Neither of these films stand up well to examination, and are not considered canon. The only thing you can say in their defence is that they were filmed in colour, and that the Dalek Invasion of Earth film marks the entrance into Dr Who lore for Bernard Cribbins - which doesn't seem to be remembered by anyone who talks to him on TV about his experience with Dr Who. Perhaps that tells you a lot about how the films are seen...
I watched story 1 and 2 recently and two things struck:I kept thinking "will you stop going on about who can make fire" and for the dalek one I noticed that even though they had discovered that something was living inside the metal shell, they declared all the daleks dead when they cut the power. Erm, no, they are still alive, just trapped in the shell!
I read a lot (all maybe?) of the Doctor Who novels when I was a kid and was fascinated by the Daleks being living beings that had escaped their dead world by automating themselves. It leant some sanity to their motivations for seeking new worlds to take over.
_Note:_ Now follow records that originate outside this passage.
Calculated properties

When Ga4Al3Sb4As3 (Imm2, #44) is calculated with PET-OMat-S (machine-learned potential), the softest optical mode frequency at q = 0 (negative if unstable) is 39.04 cm-1.

We ran SevenNet-l3i5 (machine-learned potential) on La3Mg4Sc (P4/mmm, #123) and found that its softest optical mode frequency at q = 0 (negative if unstable) is 42.85 cm-1.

Computed values

Q: What does DFT (r2SCAN) give for Ga4As2O9 in Cccm?
A: The formation energy is -1.7 eV/atom.

Q: What does the Bethe-Salpeter equation (on r2SCAN's bands, from G0W0's gap) give for cesium lithium oxide (CsLiO) in P4/nmm, no. 129 (gap: G0W0)?
A: The calculated photon energy of the first bright exciton (counted from G0W0's gap) is 3.54 eV.

Q: What does r2SCAN+U give for potassium manganese oxide (KMn8O16) in P1, no. 1 (remark: the magnetic order is undecided)?
A: The largest atomic moment is 3.18 μB, the magnetisation is 0.30 T and the lead of parallel spins over the best other order is -12.3 meV per magnetic atom.

Q: What does DFT (r2SCAN) give for TaNi2Pt in Pmn21?
A: The bulk modulus is 258 GPa.

Q: What does DFT (r2SCAN) give for BaHfZr5Pb intermetallic in Cmcm, no. 63?
A: The magnetic moment is 0.0 μB/atom.

Task: estimate the r2SCAN+rVV10 result for wurtzite AlP in P63mc, no. 186.
Answer: mean surface energy of the equilibrium shape 1.16 J/m², share of the equilibrium shape on its main form of face 39 % and flatness of the equilibrium shape 1

Task: estimate the r2SCAN+rVV10 result for vanadium manganese phosphide (VMnP) in Pnma, no. 62.
Answer: volume 12 Å³/atom

Task: estimate the DFT (r2SCAN) result for chalcopyrite ZnSiAs2 in I-42d, no. 122.
Answer: density 4.71 g/cm³, energy above competing phases -107 meV/atom and cohesive energy 3.24 eV/atom
Experiment gives it a density of 4.7 g/cm³ (chalcopyrite).

Q: What does hybrid DFT (HSE06) give for BaSnSi5N8 in Cm, no. 8?
A: The volume is 13 Å³/atom.

Q: What does r2SCAN+rVV10 give for lanthanum cobalt boride (LaCo2B2) in I4/mmm, no. 139?
A: The formation energy is -0.4 eV/atom.

Q: What does DFT (r2SCAN) give for the (10-14) surface of MgTaN2 in R-3m?
A: The work function is 2.5 eV.

Q: What does r2SCAN+rVV10 give for AsSeCl in P21/c, no. 14?
A: The formation energy is -0.4 eV/atom.

Task: estimate the DFT (r2SCAN) result for Zn3Si7P6 in I-43m, no. 217.
Answer: shear modulus 61 GPa and Young's modulus 150 GPa

Q: What does DFT (r2SCAN) give for zirconium titanium oxide (Zr2TiO6) in P321, no. 150?
A: The shear modulus is 82 GPa and the Young's modulus is 216 GPa.

Task: estimate the DFT (r2SCAN) result for α-B in R-3m.
Answer: formation energy 0.0 eV/atom
Experimentally, B (amorphous) has a formation enthalpy of 3.77 kJ/mol (298 K).

Task: estimate the DFT-PBEsol result for strontium yttrium niobium oxide (Sr2YNbO6) in P21/c, no. 14.
Answer: volume 14 Å³/atom
When Sr2YNbO6 (P21/c) is measured, the volume is 14.05 Å³/atom (293 K, diffraction).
Task: estimate the r2SCAN result for the interface between HfGa3 and Ge(001).
Answer: γ_int 1.09 J m-2

Q: What does r2SCAN+rVV10 with HSE06 band edges give for CuZn(110)/layered boron nitride-type BN(0001)?
A: The Schottky barrier height for electrons is 3.26 eV.

Task: estimate the r2SCAN+rVV10 with HSE06 band edges result for TaN(10-10) [P-62m] on top of ScAlN2(100) [Pmc2_1] [wurtzite (11-20)] (remark: this method failed a lab check: a barrier's change between two metals on one substrate).
Answer: Schottky barrier height for electrons 1.46 eV and Schottky barrier height for holes 2.75 eV

Task: estimate the r2SCAN+rVV10 result for the Th(100) [Fm-3m]/SrMoO4(001) [I4_1/a] interface.
Answer: shortest interatomic distance across the interface 2.29 Å and interface dipole potential 0.20 eV

Task: estimate the r2SCAN+rVV10 with HSE06 band edges result for MgO(100) [Fm-3m] on an YNiSb(100) [F-43m] substrate.
Answer: VBM of MgO relative to YNiSb -3.88 eV and CBM of MgO relative to YNiSb 2.41 eV

Q: What does r2SCAN+rVV10 with HSE06 band edges give for F-43m AlP(110) on Fm-3m GeTe(100)?
A: The VBM of AlP relative to GeTe is -1.98 eV and the CBM of AlP relative to GeTe is 0.00 eV.

Task: estimate the HSE06 result for Si(110)/MoSi2(001) heterointerface with Bi atoms occupying Si sites (impurity sheet density 1.59×10¹⁴ cm⁻²) (remark: the contact is strongly strained; an idealized interface; the same calculation in r2SCAN failed its lab check).
Answer: relative energy when substituting for Si in the bulk-like region of Si (main interface site = 0) 1.15 eV, energy at the substitutional site in the second Si atomic layer relative to the main interface site 0.19 eV, energy difference ΔE for Si-site substitution in the first Si atomic layer, measured from the main interface site 0.00 eV and ΔE (substituting for Si in bulk MoSi2, relative to the main interface site) 2.80 eV

Task: estimate the r2SCAN result for the interface between Ti2N and CdTe(001).
Answer: γ_int 1.42 J m-2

DFT results

* Ca₂ScSbO₆ (space group P2₁/c): r²SCAN optical permittivity ε_opt 3.89, lattice contribution to the permittivity ε_latt 13.9, index of refraction (n) 1.97, birefringence magnitude 0.013, sub-bandgap reflectance 0.107, optical polarizability 14.2 Å³ per formula unit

r²SCAN+rVV10 predicts that CuPt-ordered InAs0.5P0.5 (temperature: 300) has a κL along c at room temperature (r2SCAN-BTE) of 33.99 W/(m·K). r2SCAN predicts that YTaO4 (yttrium tantalate) in I4_1/amd, #141 has a theoretical minimum direct energy gap of 5.07 eV. When YTaO4 (C2/c) is measured, the band gap is 5.0 eV (transmittance). r²SCAN+rVV10 predicts that Li4Ca(O2)3 in P-6c2 has a net magnetization of 0.0 μ_B/atom. r2SCAN predicts that GaS (gallium(II) sulfide) in R-3m, #166 (carriers: electrons, per-atom: 0.05) has a r2SCAN superconducting transition temperature at a doping of 0.05 electrons per atom of 3.6 K, a r2SCAN-based critical temperature for superconductivity in anisotropic theory under n-type doping of 0.05 electrons per atom of 3.6 K, a λ (r2SCAN, electron doping of 0.05 e/atom) of 0.65 and a logarithmic moment ω_log of the r2SCAN Eliashberg spectral function at a doping level of 0.05 e⁻/atom of 12.4 meV.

The whole transformation of them into the " we do this because we are evil" thing kind of breaks the story. If you analyse the recent Dalek story lines then the Daleks are just insane. The early stories had them as sane but malevolent. Much scarier.
Astonishingly, I had the same memory slip as the author in that I clearly remember the first episode but none of the rest of the story and the next episode in my mind is when they land on Skara.
The Daleks may look rubbish today but nothing has scared the crap out of me anything like as much as the sight of one of those coming into view. Everyone talks about hiding behind the sofa, specifically from these first episodes, that's how scary they were at the time. No other show had that effect on kids as far as I know.
And that title sequence and electronic music is still scarier and more thrilling than any of the ones put up since. I am convinced that the BBC had to tone it down and make it more child friendly in future series. I never felt that the early Doctor Who was intended for children as it seemed far too grown up and real to be a kids show (remember Andy Pandy was still being shown around this time).
"What, a beat copper isn’t going to wonder what’s going on when a new police box appears on his streets? Even before he considers they were often made out of concrete and bolted to the street?"
The answer is pretty obvious: the Tardis is protected by a "Someone Else's Problem" field.